Both the line with "Zn3In2O4 in P-3m1" and the line with "MgZr₂SnO₆ in Ibca" in the records below must appear in the output, along with every line between them, exactly and with nothing added.

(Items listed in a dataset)

______

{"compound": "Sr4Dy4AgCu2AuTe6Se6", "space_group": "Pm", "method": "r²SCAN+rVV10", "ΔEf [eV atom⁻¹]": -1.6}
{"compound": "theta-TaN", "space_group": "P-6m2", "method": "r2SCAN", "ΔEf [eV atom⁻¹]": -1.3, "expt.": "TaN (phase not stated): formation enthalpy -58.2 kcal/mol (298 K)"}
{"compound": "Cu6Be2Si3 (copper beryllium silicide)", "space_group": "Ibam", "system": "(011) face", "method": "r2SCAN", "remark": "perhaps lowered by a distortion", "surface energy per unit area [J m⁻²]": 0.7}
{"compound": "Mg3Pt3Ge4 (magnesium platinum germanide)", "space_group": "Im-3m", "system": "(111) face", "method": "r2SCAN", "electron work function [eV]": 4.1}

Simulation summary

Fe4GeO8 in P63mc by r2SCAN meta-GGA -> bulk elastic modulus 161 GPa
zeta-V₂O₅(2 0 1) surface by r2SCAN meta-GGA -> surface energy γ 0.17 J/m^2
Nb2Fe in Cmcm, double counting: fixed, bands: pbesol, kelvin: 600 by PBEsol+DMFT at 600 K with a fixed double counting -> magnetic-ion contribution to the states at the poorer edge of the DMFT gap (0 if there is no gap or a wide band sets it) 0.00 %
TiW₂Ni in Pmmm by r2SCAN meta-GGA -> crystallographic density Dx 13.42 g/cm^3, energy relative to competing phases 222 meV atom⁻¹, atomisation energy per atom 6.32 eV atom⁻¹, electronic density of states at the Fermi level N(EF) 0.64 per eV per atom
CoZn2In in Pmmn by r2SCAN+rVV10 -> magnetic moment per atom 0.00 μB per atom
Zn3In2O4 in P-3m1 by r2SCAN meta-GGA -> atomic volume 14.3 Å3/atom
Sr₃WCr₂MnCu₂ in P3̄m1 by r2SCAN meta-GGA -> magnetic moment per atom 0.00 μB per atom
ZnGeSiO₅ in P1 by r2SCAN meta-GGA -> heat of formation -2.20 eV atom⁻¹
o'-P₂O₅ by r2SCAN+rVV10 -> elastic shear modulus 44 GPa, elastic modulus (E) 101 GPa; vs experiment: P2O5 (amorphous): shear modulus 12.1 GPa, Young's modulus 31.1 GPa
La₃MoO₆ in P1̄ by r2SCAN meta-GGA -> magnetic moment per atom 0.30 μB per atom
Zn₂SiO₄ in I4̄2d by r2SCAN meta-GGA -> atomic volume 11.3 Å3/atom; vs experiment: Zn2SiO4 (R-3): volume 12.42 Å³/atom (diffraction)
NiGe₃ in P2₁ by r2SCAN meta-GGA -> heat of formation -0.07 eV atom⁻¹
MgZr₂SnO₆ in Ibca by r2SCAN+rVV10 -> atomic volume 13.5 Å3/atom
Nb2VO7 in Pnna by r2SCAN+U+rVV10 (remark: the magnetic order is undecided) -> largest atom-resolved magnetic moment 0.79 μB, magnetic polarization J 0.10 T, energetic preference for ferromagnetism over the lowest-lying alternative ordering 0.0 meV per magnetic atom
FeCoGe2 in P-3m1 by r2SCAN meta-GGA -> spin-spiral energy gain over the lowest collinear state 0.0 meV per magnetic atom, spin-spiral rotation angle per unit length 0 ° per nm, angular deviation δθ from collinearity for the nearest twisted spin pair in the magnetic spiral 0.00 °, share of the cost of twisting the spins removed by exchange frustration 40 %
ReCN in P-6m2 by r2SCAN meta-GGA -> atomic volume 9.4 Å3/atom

______

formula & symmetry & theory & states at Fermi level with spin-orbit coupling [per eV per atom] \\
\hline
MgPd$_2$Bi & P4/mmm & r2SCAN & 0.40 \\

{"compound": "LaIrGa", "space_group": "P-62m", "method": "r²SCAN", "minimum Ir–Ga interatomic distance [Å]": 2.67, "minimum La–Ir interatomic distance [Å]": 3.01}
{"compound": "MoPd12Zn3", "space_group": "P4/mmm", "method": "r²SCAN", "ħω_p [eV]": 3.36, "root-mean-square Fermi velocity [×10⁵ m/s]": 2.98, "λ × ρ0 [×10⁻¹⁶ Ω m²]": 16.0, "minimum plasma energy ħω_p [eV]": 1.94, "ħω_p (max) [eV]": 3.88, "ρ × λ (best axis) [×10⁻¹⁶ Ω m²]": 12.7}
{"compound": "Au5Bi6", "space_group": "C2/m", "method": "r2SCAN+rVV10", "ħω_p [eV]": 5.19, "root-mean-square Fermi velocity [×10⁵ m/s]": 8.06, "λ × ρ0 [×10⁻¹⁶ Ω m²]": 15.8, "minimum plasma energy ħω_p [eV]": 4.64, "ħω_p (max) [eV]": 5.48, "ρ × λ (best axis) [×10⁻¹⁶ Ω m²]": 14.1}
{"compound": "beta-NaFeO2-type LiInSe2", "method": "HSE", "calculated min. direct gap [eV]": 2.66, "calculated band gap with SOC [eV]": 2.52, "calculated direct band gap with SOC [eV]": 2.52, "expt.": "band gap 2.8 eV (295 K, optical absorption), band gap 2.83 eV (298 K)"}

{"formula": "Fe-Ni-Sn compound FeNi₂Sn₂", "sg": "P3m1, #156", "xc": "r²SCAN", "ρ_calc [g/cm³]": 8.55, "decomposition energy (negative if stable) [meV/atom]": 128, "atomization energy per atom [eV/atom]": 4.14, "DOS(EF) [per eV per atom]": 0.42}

______

| Answer space |
Zn3In2O4 in P-3m1 by r2SCAN meta-GGA -> atomic volume 14.3 Å3/atom
Sr₃WCr₂MnCu₂ in P3̄m1 by r2SCAN meta-GGA -> magnetic moment per atom 0.00 μB per atom
ZnGeSiO₅ in P1 by r2SCAN meta-GGA -> heat of formation -2.20 eV atom⁻¹
o'-P₂O₅ by r2SCAN+rVV10 -> elastic shear modulus 44 GPa, elastic modulus (E) 101 GPa; vs experiment: P2O5 (amorphous): shear modulus 12.1 GPa, Young's modulus 31.1 GPa
La₃MoO₆ in P1̄ by r2SCAN meta-GGA -> magnetic moment per atom 0.30 μB per atom
Zn₂SiO₄ in I4̄2d by r2SCAN meta-GGA -> atomic volume 11.3 Å3/atom; vs experiment: Zn2SiO4 (R-3): volume 12.42 Å³/atom (diffraction)
NiGe₃ in P2₁ by r2SCAN meta-GGA -> heat of formation -0.07 eV atom⁻¹
MgZr₂SnO₆ in Ibca by r2SCAN+rVV10 -> atomic volume 13.5 Å3/atom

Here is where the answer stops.